Long-Term Economic Consequences of Hedge Fund Activist Interventions
Over the past 20 years, hedge fund activism has become a powerful mechanism for influencing companies. Regulators, the business community, and the popular press debate whether activism enacts meaningful change or whether it is tactic for hedge funds to earn short-run profits. Several academic studies find long-run positive stock returns and operating improvements following activist interventions, and conclude that hedge fund activism is beneficial for shareholders.

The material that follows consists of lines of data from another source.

First-principles data

## hexagonal NaGeAs (P63mc)
r²SCAN+D3(BJ) results
computed min. direct gap: 0.953 eV

## rhombohedral Mg2GaBiO6 (R3), biaxial ε_∥ = -3%, (10-10) plane
PBEsol results
computed min. direct gap: 1.593 eV

## anatase hafnium(IV) oxide (I41/amd), under 12 GPa
r²SCAN0 results
computed min. direct gap: 7.651 eV
experiment: HfO2 (phase not stated) at ambient pressure: smallest direct gap = 5.9 eV

## B4P2AsSb (Pmm2), at 15 GPa
AM05 results
computed min. direct gap: 0.698 eV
Within PBEsol, quasi-harmonic to first order, La3Si2As2 (R-3m) is found to have a mean linear thermal expansion at 300 K by PBEsol of 10.8 10⁻⁶/K, a mean linear thermal expansion from 300 to 1000 K by PBEsol of 11.3 10⁻⁶/K, a mean Grüneisen parameter at 300 K by PBEsol of 1.55 and a thermal pressure coefficient at 300 K by PBEsol of 2.44 MPa/K.
Within r2SCAN+rVV10, Li3CuCl4 (I4/mcm) is found to have a volume of 16.4 Å³/atom.
LiNiCuSi (F-43m) was studied in r2SCAN, where its phonon-limited resistivity at 300 K along the best direction in r2SCAN equals 6.20 μΩ cm, its ratio of the highest to the lowest resistivity by direction in r2SCAN equals 1, its phonon-limited resistivity at 77 K by Ziman's formula in r2SCAN equals 0.84 μΩ cm, its rise of the phonon-limited resistivity with temperature at 300 K equals 0.38 % per K, its Drude lifetime of the electrons at 300 K in r2SCAN equals 13.7 fs and its plasma energy in r2SCAN equals 7.60 eV.
Within r2SCAN, orthorhombic CuTe is found to have a magnetic moment of 0.00 μB/atom.
Sr2Hf(CN2)4 (C2/m) was studied in r2SCAN, where its volume equals 16.4 Å³/atom.
Within r2SCAN+rVV10, BiTeI (P-3m1) is found to have a density of 6.68 g/cm³, an energy above competing phases of -30 meV/atom and a cohesive energy of 2.58 eV/atom. Measurements on BiTeI (P3m1) find a density of 6.91 g/cm³.
BiTaS2 (P-6m2) was studied in r2SCAN+rVV10, where its formation energy equals -0.92 eV/atom.
Within r2SCAN+D4, 1T-TiTe2 (P-3m1) is found to have a magnetic moment of 0.00 μB/atom.
Within r2SCAN, Cs3Pb2F7 (Pc) is found to have an electronic permittivity of 2.61, a lowest optical vibration at Γ of 13 cm⁻¹, a highest vibration at Γ, with the longitudinal shift of 410 cm⁻¹ and a mean frequency of the polar vibrations of 83 cm⁻¹.
Within linear response in r2SCAN, Li3MgPb4 (Im-3m) is found to have an electron-phonon coupling λ of 0.97.
Hf2Ir2BiAs (P-4m2) was studied in r2SCAN+rVV10, where its magnetic moment equals 0.00 μB/atom.
Pd2Tl (P63/mmc) was studied in r2SCAN, from the Fermi surface, where its mean plasma frequency equals 5.26 eV.
Within PBEsol, Cu4Se3S (P-43m) is found to have a resistivity at 300 K of 26.9 μΩ cm.
Within r2SCAN, for the best-conducting or the mean polarisation, ThHg6 (P4/mmm) is found to have an energy of the lowest plasmon for the best-conducting or the mean polarisation of 8.80 eV.
θ-CuAl2 (I4/mcm) was studied in phonons alone in r2SCAN, at 300 K, where its mean free path of electrons at 300 K in r2SCAN equals 15.6 nm.
Within r2SCAN, Li2SrCu2As2 (R-3m) is found to have a volume of 17.8 Å³/atom.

Simulation summary

| Crystal | System | Theory | Remark | Initial-state In 1s core-level shift (CLS) from the mean In binding energy in the defect-free film [eV] | Initial-state ΔBE(In 1s) vs. the same atom without the defect [eV] |
|---|---|---|---|---|---|
| amorphous InGaZnO4 | In atom (bonded to 4 O; 2.61 Å from the defect) at interstitial H (charge +1; as a hydroxyl; nearest metals In at 2.4 Å, Zn at 2.5 Å, Zn at 2.6 Å, In at 2.6 Å and Ga at 2.7 Å) | r2SCAN meta-GGA | not checked against measurements; a learned potential made the glass; without the cell's charged background, about 0.2 eV higher per unit of positive charge; with the core hole its sign may differ | -0.05 | 0.10 |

{"compound": "Zr4I8BrCl3", "space_group": "Cm", "method": "rev-vdW-DF2", "ΔH_f [eV/atom]": -1.48}
{"compound": "PtAg4Cu3", "space_group": "Pmmm", "method": "r²SCAN", "ΔH_f [eV/atom]": 0.07}
{"compound": "Y3Ru2Zn", "space_group": "P4/mmm", "method": "r²SCAN+SOC", "remark": "doubtful: it includes the strain energy of another functional's geometry", "ΔH_f [eV/atom]": -0.39}
{"compound": "Ba2MgF6", "space_group": "I4/mmm", "method": "SevenNet-0 (machine-learned potential)", "ΔH_f [eV/atom]": -3.73}
{"compound": "Nb2Mn3Si", "space_group": "P63/mmc", "method": "DFT-LDA", "remark": "doubtful: it includes the strain energy of another functional's geometry", "ΔH_f [eV/atom]": -0.38}
{"compound": "HfPd2Ag", "space_group": "P4/mmm", "method": "r²SCAN", "ΔH_f [eV/atom]": -0.58}
{"compound": "MgYPt4Al2", "space_group": "R-3m", "method": "r²SCAN", "ΔH_f [eV/atom]": -1.09}
{"compound": "Ca3La6BC2Sn3", "space_group": "C2/m", "method": "PET-OMAD-S (machine-learned potential)", "ΔH_f [eV/atom]": -0.41}
{"compound": "ZrPdSn", "space_group": "Pnma", "method": "r²SCAN", "remark": "doubtful: it includes the strain energy of another functional's geometry", "ΔH_f [eV/atom]": -0.70}
{"compound": "ZrO2I2", "space_group": "P-1", "method": "r²SCAN+D3(BJ)", "ΔH_f [eV/atom]": -1.64}
{"compound": "Hf3SSe2Te3", "space_group": "R3", "system": "free-standing 2D crystal, layer number N = 1", "method": "PET-OMat-S (machine-learned potential)", "remark": "doubtful: it includes the strain energy of another functional's geometry", "ΔH_f [eV/atom]": -1.12}
{"compound": "α-sodium vanadium trioxide", "space_group": "C2/c", "method": "WC", "remark": "doubtful: it includes the strain energy of another functional's geometry", "ΔH_f [eV/atom]": -2.39, "measured": "formation enthalpy = -1151 kJ/mol, or -2.3868 eV/atom (298 K)"}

Simulation summary

crystal; space group; case; method; remark; result
lanthanum zirconate pyrochlore; -; Fe_Zr defect, 1 in 8; r2SCAN; -; "total spin magnetic moment of the cell 4 μB; max. atomic spin moment m_s 3.351 μB"
Ca2TaPt3Si4; P-4m2, #115; neutral v_Ta defect, 40-atom cell, from the pure elements; LDA; doubtful: it includes the strain energy of another functional's geometry; defect formation energy 1.80 eV
Ba3Mg6Pt3Ag2Au; Fmm2, #42; -; PBEsol; -; "calculated density 7.291 g/cm³; mean NN distance 2.843 Å; length of lattice vector a 6.220 Å; unit-cell parameter b 18.70 Å; cell length c 12.19 Å; average distance between Au and its 5 nearest neighbours 2.794 Å"
CoCuF6; C2/m; -; BEEF-vdW; doubtful; max. atomic spin moment m_s 2.847 μB
A15 Mo3Ir; -; Pd_Ir defect, 1 in 8; optB86b-vdW; -; D(E) averaged from about 0.4 eV below to about 0.4 eV above E_F 1.099 states/eV per atom
(100)-oriented CdHgOSe surface; Pca2_1, #29; 16.7 Å film; HSE06; -; computed E_g 0.80 eV
CsRbK2Cl4; P2/m, #10; neutral v_Cl defect (next to 1 Cs, 3 K and 2 Rb), 32-atom cell; HSE06; doubtful: a hybrid seldom loses a moment, so this one has probably kept a false state from its start; "computed largest energy gap near the Fermi level 5.200 eV; computed E_gap (HOMO-LUMO) 0.000 eV; total spin magnetic moment of the cell 0.000 μB; max. atomic spin moment m_s 0.000 μB"
(001)-oriented Rb2TcBr2I4 surface; C2/m, #12; 18.9 Å film; r2SCAN; doubtful: a label or description may not fit the structure that was computed; surface energy per unit area 0.08 J/m²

Our study extends and challenges this prior literature in two ways. First, like prior research, we find significantly positive short-term and long-term returns to activism announcements. However, we find the long-run returns are concentrated in the smallest 20 percent of targets with an average market value of $22 million. For the remaining 80 percent of firms, we find the positive short-run returns reverse within 3 months of the announcement to become insignificantly negative. These results fail to find that the typical investor experiences long-term wealth gains from hedge fund activism. Rather, long-term gains are concentrated in small firms that compose only a tiny franction of the U.S. market capitalization.
Additionally, we challenge prior research that documents significant improvements in operating performance following hedge fund activism. We find target firms have unusual deteriorations in profitability prior to activist interventions. After controlling for this unusual decline, we find no evidence of long-term improvements in a broad set of accounting-based metrics. Like our returns tests, these results provide largely neutral view of hedge fund activism.

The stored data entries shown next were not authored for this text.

Calculated properties

Within r²SCAN+rVV10, a surface O atom (bonded to Hf, and to Hf of the adsorbate; accepting an H bond from O; 0.1 Å above the adsorbate-free surface's top heavy atom) beside reacted Hf(NMe2)4 (split into C6H18HfN3 (on Hf and O) and C2H7N (with H from the slab, with no bond to the surface)) on monoclinic HfO2(-111) hydroxylated to 2.3 bridged and 2.3 terminal OH groups/nm² (coverage 0.76 per nm²) (remark: other products may be lower) is found to have an O–Hf bond length of 2.08 Å, an O–Hf(ads) bond length of 1.92 Å and a H···A hydrogen-bond length (accepted from O) of 1.89 Å.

Simulation summary

Sn$_2$GaSbS$_5$ in R3m by LDA → enthalpy of formation -0.52 eV atom⁻¹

Computed values

Ba2PdGa3 [Pmm2] was studied in r2SCAN, where its net spin moment equals 0.00 μ_B/atom. Li₅O₅Tc [C2/m] was studied in r2SCAN, where its net spin moment equals 0.00 μ_B/atom. Within r2SCAN, Au₃Cu₄Mn [Pmma] is found to have a net spin moment of 0.00 μ_B/atom. Within r2SCAN, B₂EuO₆Rb₃ [Pnnm] is found to have a net spin moment of 0.50 μ_B/atom. antiperovskite AgMn₃N was studied in r2SCAN, where its net spin moment equals 2.19 μ_B/atom. Within r2SCAN, Co2PdPt9 [P4/mmm] is found to have a net spin moment of 0.58 μ_B/atom. ScCrB4 [Pbam] was studied in r2SCAN, where its net spin moment equals 0.00 μ_B/atom. Within r2SCAN, As₂CoFeLa [I4̄m2] is found to have a net spin moment of 0.00 μ_B/atom. ZrNbO4 [P21/c] was studied in r2SCAN, where its net spin moment equals 0.00 μ_B/atom. CaLa3Ir [C2] was studied in r2SCAN, where its net spin moment equals 0.07 μ_B/atom. Within r2SCAN, F₈RbRuTl₂ [P2/m] is found to have a net spin moment of 0.00 μ_B/atom. Within r2SCAN, Eu₅Nb₄O₁₅ [P3̄m1] is found to have a net spin moment of 0.29 μ_B/atom. RaLaCoIrO6 [P1] was studied in r2SCAN+U, where its net spin moment equals 0.00 μ_B/atom. Bi₂RuSc₈ [Immm] was studied in r2SCAN, where its net spin moment equals 0.00 μ_B/atom. PuS₂Th [R3̄m] was studied in r2SCAN, where its net spin moment equals 0.00 μ_B/atom. Na₂O₈PbRu₃ [R3m] was studied in r2SCAN, where its net spin moment equals 0.00 μ_B/atom. Co₂La₂Te [P6₃/mmc] was studied in r2SCAN, where its net spin moment equals 0.45 μ_B/atom. Within r2SCAN+rVV10, Ag₂MnSnTe₄ [Pmn2₁] is found to have a net spin moment of 0.00 μ_B/atom. CaCeCl₆Na [P3̄1c] was studied in r2SCAN+U, where its net spin moment equals 0.11 μ_B/atom. MnSc₆Zn₅ [Immm] was studied in r2SCAN, where its net spin moment equals 0.24 μ_B/atom. Tutton salt Tl₂Cu(SO₄)₂·6H₂O was studied in r2SCAN, where its net spin moment equals 0.03 μ_B/atom. As₃GdZn₃ [P6₃/mmc] was studied in r2SCAN, where its net spin moment equals 0.00 μ_B/atom. NaRuF5 [C2/c] was studied in r2SCAN, where its net spin moment equals 0.00 μ_B/atom. Within r2SCAN+rVV10, Br₄CaPu [C2/m] is found to have a net spin moment of 1.00 μ_B/atom. Within r2SCAN, Ba3Tc2O7 [I4/mmm] is found to have a net spin moment of 0.00 μ_B/atom. CuLa₂O₆Zn [R3̄] was studied in r2SCAN, where its net spin moment equals 0.10 μ_B/atom. InNbNi₁₄ [P4/mmm] was studied in r2SCAN, where its net spin moment equals 0.00 μ_B/atom. B₇CrHf₃ [Cmcm] was studied in r2SCAN, where its net spin moment equals 0.00 μ_B/atom. Within r2SCAN+U, MgO₂₅Ti₁₄ [C2/c] is found to have a net spin moment of 0.00 μ_B/atom. InSc₂Zn [Fm3̄m] was studied in r2SCAN, where its net spin moment equals 0.04 μ_B/atom. Within r2SCAN, K2AgS8O26 [P-1] is found to have a net spin moment of 0.03 μ_B/atom. CeCl₈CuK₂ [P1̄] was studied in r2SCAN+rVV10, where its net spin moment equals 0.00 μ_B/atom.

SevenNet-0 (machine-learned potential) run on Cu2Al5 (I4/mmm), -0.75% biaxial strain in the (100) plane finished: energy relative to the unstrained cell = 0.372 meV/atom, mean in-plane stress, positive in tension = -0.544 GPa
GGA-PBEsol run on HfPdRuGa (F-43m) (remark: without LO-TO splitting) finished: highest zone-center phonon frequency = 170 cm⁻¹
HSE06+D3(BJ) run on C4H20Cl6Ir2O6 (P-1), -0.8% biaxial strain in the (001) plane finished: calculated band gap = 3.74 eV
GGA-PBEsol run on Ir3Co2 (Cmmm) finished: bulk modulus = 312 GPa
r2SCAN+D3(BJ) run on scandium(III) sulfide (Fddd) finished: volume = 20.9 Å³ per atom
GGA-PBEsol run on MgSc3O (Cmcm) finished: density of states within about 0.2 eV of the Fermi level = 0.801 states/eV per atom, energy relative to the Pm-3m structure = 60.34 meV/atom
optPBE-vdW run on Pd3Au2AgIn2 (R3m) finished: density of states within about 0.2 eV of the Fermi level = 0.355 states/eV per atom
GGA-PBEsol run on WSn4C5 (P3m1) finished: formation energy = 0.84 eV per atom
GGA-PBEsol run on K2TlPO4 (Imm2), +0.75% biaxial strain in the (001) plane (remark: doubtful) finished: hole mass (harmonic mean over directions) = 1.344 m_e
LDA run on SnZrVS6 (P3m1) finished: largest spin moment on one atom = 1.055 μB
GGA-PBEsol run on Nb2CrB6 (P6/mmm) finished: lowest optical phonon at the zone centre (negative if imaginary) = 173.3 cm⁻¹
GGA-PBEsol run on Zr4Cu4Si3Ge (Pm), at the lattice parameters of Zr4Ir4Si3Ge finished: density of states within about 0.4 eV of the Fermi level = 0.467 states/eV per atom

With little evidence that target companies become more profitable or efficient with hedge fund activism, our final set of analyses examine which aspects of activism do produce positive returns. We consider outcomes that hedge fund activists commonly lobby for, including: buyouts, large assets sales that can result from a carve out or spin-off, CEO removal for poor performance, board of directors turnover, and increased payouts to shareholders. While many of these outcomes are commonly cited by activists as ways to improve companies, we fail to find evidence that they drive long-term stock returns. Instead, we find the long-run returns following activist interventions are concentrated in those targets which are sold within two years of targeting.

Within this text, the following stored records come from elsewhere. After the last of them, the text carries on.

Simulation summary

Formula & Space group & experiment & Method & Volume per atom [Å³ per atom] \\
\hline
SnGeSi6 & P-42m & - & PET-OMAD-S (machine-learned potential) & 22 \\
hexagonal Pd-Cd-Zn compound Pd$_2$CdZn$_6$ & P-62m & - & rev-vdW-DF2 & 15 \\
rhombohedral Al-Ni compound AlNi & R-3m & AlNi (Pm-3m): volume = 11.96 Å³/atom (diffraction) & optB86b-vdW & 12 \\
orthorhombic Al-Rh compound Al$_2$Rh & Pmmm & - & r²SCAN+D3(BJ)-ATM+SOC & 14 \\
tetragonal lithium barium scandium antimonide (LiBaScSb$_2$) & I-4m2 & - & MACE-MPA-0 (machine-learned potential) & 30 \\
monoclinic calcium chloride iodide (CaICl) & C2/m & - & r²SCAN+D3(BJ) & 34 \\
half-Heusler TiIrAs & F-43m & - & LDA & 17 \\
orthorhombic Zr-V-Co compound ZrV$_3$Co$_2$ & Fmm2 & - & r²SCAN & 14 \\
Eu2Cu2SiGe & P-6m2 & - & r²SCAN & 21 \\
In2Ga2TiN5 & R3m & - & PBEsol & 13 \\
Ag3WO3F3 & R3 & - & TM & 14 \\
GaPS2Se2 & C2 & - & WC & 24 \\
tetragonal platinum (Pt) & I4/mmm & Pt (Fm-3m): volume = 15.09 Å³/atom (diffraction) & r²SCAN & 15 \\
TaP & I41md & - & HSE06 & 16 \\
orthorhombic Hf-Pt-Ga compound HfPtGa$_2$ & Cmcm & - & MACE-MPA-0 (machine-learned potential) & 17 \\
monoclinic Ba$_2$Fe$_2$Rh$_2$As$_3$P & C2 & - & HSE06 & 20 \\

Calculated properties

## TiAu$_{2}$ (I4/mmm)
PBEsol+DMFT results
maximum long-time d-shell magnetic moment in the paramagnetic phase: 0.422 Bohr magnetons
maximum equal-time d-shell moment: 1.686 Bohr magnetons

## La$_{3}$Ni$_{2}$Ge$_{2}$ (Immm)
PET-OMat-S (machine-learned potential) results
formation energy per atom: -0.66 eV/atom

## GaAlSSe$_{2}$(010) surface (Cc), 17.2 Å film
HSE12s+SOC results
calculated band gap: 3.01 eV

## InGaSTe (P-6m2), Bi substituting for Te, 1 in 8
r2SCAN+D3(BJ) results
remark: doubtful: the moment doesn't fit the electron count, so bands are partly filled on this k-mesh
calculated HOMO-LUMO gap: 0.000 eV

## CdSn$_{4}$Te$_{5}$(110) surface (I4/mmm), 9.4 Å film
DFT (PBEsol) results
specific surface energy: 0.27 J/m²

## Al$_{3}$Sc$_{6}$In$_{2}$GaN$_{12}$ (P$\bar{1}$)
r2SCAN+rVV10 results
remark: doubtful: it includes the strain energy of another functional's geometry
formation energy per atom: -1.45 eV/atom

## Al$_{10}$As$_{5}$P$_{3}$Sb$_{2}$ (Pm)
DFT (r2SCAN) results
remark: doubtful: it includes the strain energy of another functional's geometry
formation energy per atom: -0.24 eV/atom

## MgSnO$_{2}$ (Pmm2), 2D sheet, 2 layers
hybrid DFT (HSE06) results
calculated direct band gap: 2.251 eV

## SrMg$_{6}$Ge$_{2}$ (P4/mmm), substitutional Zn impurity at the Ge site, 1 in 8
MS-B86bl results
D(E) averaged from about 0.4 eV below to about 0.4 eV above E$_{F}$: 0.325 states/eV per atom

## Mg$_{2}$ZrRh (C2/m)
SCAN+rVV10 results
D(E) averaged from about 0.4 eV below to about 0.4 eV above E$_{F}$: 0.516 states/eV per atom

## UCo$_{3}$ (C2/m), substitutional Rh impurity at the Co site (site 1 of 3), 1 in 27
DFT (r2SCAN) results
D(E) averaged from about 0.4 eV below to about 0.4 eV above E$_{F}$: 1.473 states/eV per atom

## V$_{2}$Te$_{3}$ (R$\bar{3}$c), neutral antisite Te on the vanadium sublattice, 30-atom cell
DFT (PBEsol) results
D(E) averaged from about 0.4 eV below to about 0.4 eV above E$_{F}$: 0.750 states/eV per atom
degree of spin polarisation around E$_{F}$: 4.46 %
total spin magnetic moment of the cell: 1.469 Bohr magnetons
maximum site-projected spin moment: 1.722 Bohr magnetons

## Hf$_{2}$ZrIn$_{3}$, (010) surface slab, about 13 Å thick ({110} on the underlying tetragonal axes), with Ga for the outermost In
optB88-vdW results
D(E) averaged from about 0.2 eV below to about 0.2 eV above E$_{F}$: 0.680 states/eV per atom

## MgCd4Se5, (010) film, about 9 Å thick ({110} on the underlying cubic axes)
PBEsol+D3 results
E$_{vac}$ − E$_{VBM}$: 5.88 eV

## Ta$_{5}$RhPt$_{4}$(110) surface (P4/mmm), 7.9 Å film
hybrid DFT (HSE06) results
remark: doubtful: it includes the strain energy of another functional's geometry
specific surface energy: 2.89 J/m²

## Co$_{2}$AgAl (P$\bar{6}$m2), substitutional Pb impurity at the Ag site, 1 in 9
DFT (PBEsol) results
remark: doubtful
total spin magnetic moment of the cell: 15.26 Bohr magnetons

Our paper provides important insights into the efficacy of hedge fund activism. Our findings do not strongly support arguments that activist interventions drive long-term wealth for the average investor. We also do not observe operational improvements in these target companies. At the same time, we do not find evidence that activist interventions destroy value or stymie operations, so we also fail to find evidence consistent with critics’ assessments of activism. Our study provides a more nuanced view of hedge fund activism—it appears that it is only beneficial for small targets that are immaterial from a market perspective.